WHAT YOU HAVE TO DO: Output only the lines of the entries that follow, starting at the one with "r²SCAN+rVV10 run on" and running down to the one with "HSE06@PBE run on m-lithium", both included and unchanged.

THE DATA:
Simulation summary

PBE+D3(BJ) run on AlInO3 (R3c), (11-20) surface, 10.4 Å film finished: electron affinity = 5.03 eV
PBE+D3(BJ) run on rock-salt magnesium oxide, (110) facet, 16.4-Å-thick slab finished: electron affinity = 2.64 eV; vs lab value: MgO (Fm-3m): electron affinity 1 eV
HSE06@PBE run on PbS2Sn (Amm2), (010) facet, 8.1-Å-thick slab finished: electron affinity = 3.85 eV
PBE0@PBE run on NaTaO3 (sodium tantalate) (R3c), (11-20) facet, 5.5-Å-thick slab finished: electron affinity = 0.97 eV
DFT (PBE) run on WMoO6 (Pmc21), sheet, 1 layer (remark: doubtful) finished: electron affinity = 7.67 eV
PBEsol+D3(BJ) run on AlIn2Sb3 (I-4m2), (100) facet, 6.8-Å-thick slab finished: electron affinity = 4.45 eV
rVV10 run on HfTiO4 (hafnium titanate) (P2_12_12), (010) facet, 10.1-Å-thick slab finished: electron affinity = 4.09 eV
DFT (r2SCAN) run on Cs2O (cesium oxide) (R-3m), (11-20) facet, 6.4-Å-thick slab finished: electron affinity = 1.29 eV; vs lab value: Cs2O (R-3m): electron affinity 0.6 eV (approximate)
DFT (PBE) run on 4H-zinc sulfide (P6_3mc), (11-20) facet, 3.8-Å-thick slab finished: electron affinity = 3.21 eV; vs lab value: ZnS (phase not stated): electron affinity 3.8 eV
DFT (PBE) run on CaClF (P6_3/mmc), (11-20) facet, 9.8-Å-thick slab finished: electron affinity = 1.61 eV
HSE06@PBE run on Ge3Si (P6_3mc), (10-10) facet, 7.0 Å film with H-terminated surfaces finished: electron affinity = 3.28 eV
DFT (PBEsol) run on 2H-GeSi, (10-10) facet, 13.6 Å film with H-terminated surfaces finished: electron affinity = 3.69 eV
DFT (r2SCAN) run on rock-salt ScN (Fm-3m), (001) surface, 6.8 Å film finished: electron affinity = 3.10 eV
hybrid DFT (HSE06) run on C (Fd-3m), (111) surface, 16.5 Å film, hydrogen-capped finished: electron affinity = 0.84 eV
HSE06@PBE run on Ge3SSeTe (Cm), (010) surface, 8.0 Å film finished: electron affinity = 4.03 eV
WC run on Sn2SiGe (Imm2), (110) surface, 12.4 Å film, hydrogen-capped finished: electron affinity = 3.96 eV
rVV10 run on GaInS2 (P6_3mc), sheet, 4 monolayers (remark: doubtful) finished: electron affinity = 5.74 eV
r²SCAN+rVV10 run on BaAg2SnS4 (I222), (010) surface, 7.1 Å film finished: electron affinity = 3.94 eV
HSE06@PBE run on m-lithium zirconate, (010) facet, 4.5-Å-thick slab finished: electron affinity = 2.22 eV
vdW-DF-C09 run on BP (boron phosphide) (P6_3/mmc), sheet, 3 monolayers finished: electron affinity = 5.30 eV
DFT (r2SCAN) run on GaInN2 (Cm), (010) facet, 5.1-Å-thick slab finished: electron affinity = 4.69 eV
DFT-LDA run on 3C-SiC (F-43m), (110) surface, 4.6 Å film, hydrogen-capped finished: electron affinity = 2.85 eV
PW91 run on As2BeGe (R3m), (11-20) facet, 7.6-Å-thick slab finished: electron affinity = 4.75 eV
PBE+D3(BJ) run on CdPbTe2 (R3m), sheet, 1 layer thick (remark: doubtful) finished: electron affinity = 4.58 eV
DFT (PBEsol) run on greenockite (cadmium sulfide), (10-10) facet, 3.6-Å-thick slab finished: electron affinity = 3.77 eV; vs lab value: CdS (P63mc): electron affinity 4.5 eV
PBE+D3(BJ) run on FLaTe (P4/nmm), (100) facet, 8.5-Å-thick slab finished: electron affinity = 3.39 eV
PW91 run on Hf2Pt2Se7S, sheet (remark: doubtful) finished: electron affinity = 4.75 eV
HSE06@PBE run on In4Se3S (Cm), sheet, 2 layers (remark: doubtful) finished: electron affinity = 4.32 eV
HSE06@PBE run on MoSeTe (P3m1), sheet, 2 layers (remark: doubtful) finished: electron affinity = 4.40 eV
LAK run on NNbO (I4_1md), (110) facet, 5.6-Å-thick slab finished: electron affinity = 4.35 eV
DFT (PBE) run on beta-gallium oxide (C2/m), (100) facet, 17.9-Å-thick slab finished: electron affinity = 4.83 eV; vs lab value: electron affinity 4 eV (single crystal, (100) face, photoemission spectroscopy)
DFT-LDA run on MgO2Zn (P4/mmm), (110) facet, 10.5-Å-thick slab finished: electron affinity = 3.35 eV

PROBLEM SOLUTION:
r²SCAN+rVV10 run on BaAg2SnS4 (I222), (010) surface, 7.1 Å film finished: electron affinity = 3.94 eV
HSE06@PBE run on m-lithium zirconate, (010) facet, 4.5-Å-thick slab finished: electron affinity = 2.22 eV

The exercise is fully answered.